Millions of girls around the world are being denied an education. In Pakistan, women with a primary education earn 51% what men earn. With a secondary education, they earn 70% what men earn. Not only that but over three million girls in Pakistan are not in school. This frightening statistic is plaguing developing countries globally.
Advocating for girl’s education has become a priority in the Western hemisphere. Shoaib Rizvi is a 4th year Western University student studying Media, Information and Technoculture. He was born in Karachi, Pakistan and is now fighting for gender equality in Pakistan from right here in London.
Rizvi created his own organization to help promote gender equality and offer educational opportunities for girl’s in Pakistan. “I started giving out loans from my own savings and I didn’t know it would turn into a micro-loans program and since then it has been growing. Women have been returning loans and more and more students have been getting involved. The main thing that it comes down to is that everyone has a chance to prove something of themselves.”

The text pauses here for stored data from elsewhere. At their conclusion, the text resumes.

Calculated properties

r2SCAN+rVV10 run on PaCl4 (space group I41/amd), neutral missing Pa atom, Pa-rich finished: defect formation energy = 6.5 eV
HSE06 hybrid DFT run on zinc-blende GaAs (space group F-43m), B on Ga's site finished: total magnetic moment in charge state 0 = 0 μ_B
r2SCAN meta-GGA run on Mn7Pd9 (space group I4/mmm), Sn in dilute solid solution (remark: it replaces Mn) finished: E_sol at the solubility limit = -0.08 eV, misfit volume ΔV = 5.2 Å³ per solute atom
HSE06 hybrid DFT run on ordered ZnSe0.2S0.8 (space group I-4m2), missing Se atom finished: transition level (2+/0) above Ev = 1.48 eV, transition level (2+/0) below Ec = 1.57 eV, acceptor level (0/-) above Ev = 2.55 eV, acceptor level (0/-) below Ec = 0.50 eV, double acceptor level (-/2-) above Ev = 2.70 eV, double acceptor level (-/2-) below Ec = 0.35 eV
r2SCAN meta-GGA run on YVO4 (space group Cmcm), (001) face, top layer a half-occupied layer of Y, then O finished: surface energy σ = 1.0 J m⁻²
r2SCAN meta-GGA run on cubic Y2O3 (space group Ia-3), vacancy of O next to a vacancy of O (remark: at or just beyond a band edge in HSE06) finished: transition level (-/3-) above Ev = 4.89 eV
r2SCAN with HSE06 band edges run on ScInS2 (space group R-3m), missing In atom, in the growth that favours it most finished: formation energy in the 0 charge state with the Fermi level at the valence band maximum = 0.08 eV, formation energy in the -1 charge state with the Fermi level at the valence band maximum = 0.09 eV
r2SCAN+rVV10 run on CsOH (space group P21/m) finished: shortest O–H distance = 0.96 angstrom, shortest Cs–O distance = 2.89 angstrom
Calculated properties

Formula & Space group & System & Functional & Remark & Result & observed \\
\hline
B6P5N & Cm & +4.5% [100]/[010] shear strain & r2SCAN & - & average electron effective mass 0.36 m_e & - \\
magnesium zinc selenide (MgZnSe2) & R-3m & - & PBEsol & - & mean atomic volume 19.3 Å3/atom & - \\
wurtzite InSb & P63mc & - & r2SCAN+rVV10 & without LO-TO splitting & top zone-centre optical mode 179 cm⁻¹ & InSb (zincblende, F-43m): highest zone-centre phonon 179.6 cm⁻¹ (300 K, polarized micro-Raman) \\
AgCuAsS3 & Cc & - & PBE & - & formation enthalpy -0.10 eV per atom & - \\
D03 Mn3Ga & Fm-3m & on the lattice of Ru3Ga & vdW-DF-C09 & - & mean density of states in a window of roughly ±0.2 eV centred on E_F 1.195 states/eV per atom; average Fermi velocity 1.492 10⁵ m/s; spin polarization P close to the Fermi level 60.14 %; maximum local spin moment 2.665 μ_B & unstrained Mn3Ga (I4/mmm): ordered moment 3 μB (powder, for Mn, neutron diffraction) \\
lithium silver fluoride (LiAgF4) & P2_1/c & - & PBEsol & - & computed smallest direct gap 1.634 eV & - \\
copper selenide (CuSe3) & P4/mmm & - & PBE+D3(BJ) & - & formation enthalpy 0.13 eV per atom & - \\
Si2P2O & Cmc2_1 & +2% (001) biaxial strain, out-of-plane dimension fixed & HSE06 & - & computed band gap 2.41 eV & - \\
vanadium trifluoride oxide & P2_1/c & - & PBE+D3(BJ) & - & computed smallest direct gap 3.337 eV & - \\
silver vanadium niobium oxide (Ag2VNbO6) & Fm-3m & - & r2SCAN & - & m_h* (harmonic average over directions) 1.576 m_e & - \\
indium copper oxide (InCuO) & P2/c & uniaxial strain ∥ [100]: +4.5%, transverse dimensions constant & vdW-DF-cx & - & mean density of states in a window of roughly ±0.4 eV centred on E_F 0.248 states/eV per atom & - \\
Ni8Ge3Si & P-6m2 & - & LAK & - & mean density of states in a window of roughly ±0.4 eV centred on E_F 0.527 states/eV per atom & - \\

Computed values

DFT-PBE run on ordered W0.5Mo0.5O3 (Cmm2), +1.5% [001] uniaxial strain (remark: doubtful) finished: conduction-band effective mass = 0.39 m₀
WC run on CdAl3 (P-6m2) finished: minimum optical phonon frequency ω_min at the Γ point (imaginary modes negative) = 52.18 cm-1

{"compound": "single-layer MoSSe (S side down) on a VTe2 electrode", "method": "r2SCAN+rVV10", "unrelaxed interfacial cleavage energy [J m⁻²]": 0.291, "interface distance d [Å]": 3.502, "contact work function [eV]": 4.833, "change in vacuum level upon adsorption of the 2D material [eV]": -0.587}
{"compound": "single-layer SnSe on a NbS2 electrode", "method": "r2SCAN+rVV10", "unrelaxed interfacial cleavage energy [J m⁻²]": 0.486, "interface distance d [Å]": 2.961, "contact work function [eV]": 6.270, "change in vacuum level upon adsorption of the 2D material [eV]": -1.357}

Continuing his advocacy work and raising his voice, Rizvi set his sights high aiming at working with the United Nations. “I just applied to the UN Youth Assembly with the intention to get the knowledge, to forge relationships, all those things in order to advance my work in gender equality in Pakistan.”
Not only did Rizvi beat over 1,000 other applicants, he received grant money to use towards his organization. He also earned the opportunity to address Prime Ministers and Presidents from the podium. With all his earned success, Rizvi remains humble, “I think the award I received was not because of my efforts, it’s because of the women’s efforts in Pakistan. The kind of belief that they have in their own potential to change the destiny of themselves and their families was a huge part of this journey.
This issue is personal for Rizvi. Growing up in Pakistan, he saw firsthand the inequalities within its society. From going on to be a UN Youth delegate to winning Outstanding Youth Delegate for the Youth Assembly at the United Nations to speaking at TedXWesternU, Rizvi is ready for his future, advocating for women.
“No matter your socioeconomic class, everyone has equal opportunities, but the kind of social inequalities in Pakistan is growing day by day. From me over here in Canada, I have seen for myself how my mother and I have been a recipient of the kind of policies that are here to include everyone, so I want to do the same thing for women in Pakistan. I believe when you are given more, you have a responsibility to give back to the people who need it.”
Shoaib Rizvi has his goals set on continuing his work for women’s education and equality in Pakistan. He says change cannot come just from him. Change comes from the collective society. “Young people have the potential to create change in their own communities and no one should think that we are not ready right now, that this is the work you have to do at a certain age or educational background. No one can stop you from taking small actions and I think everyone can take those small actions in order to achieve bigger goals.”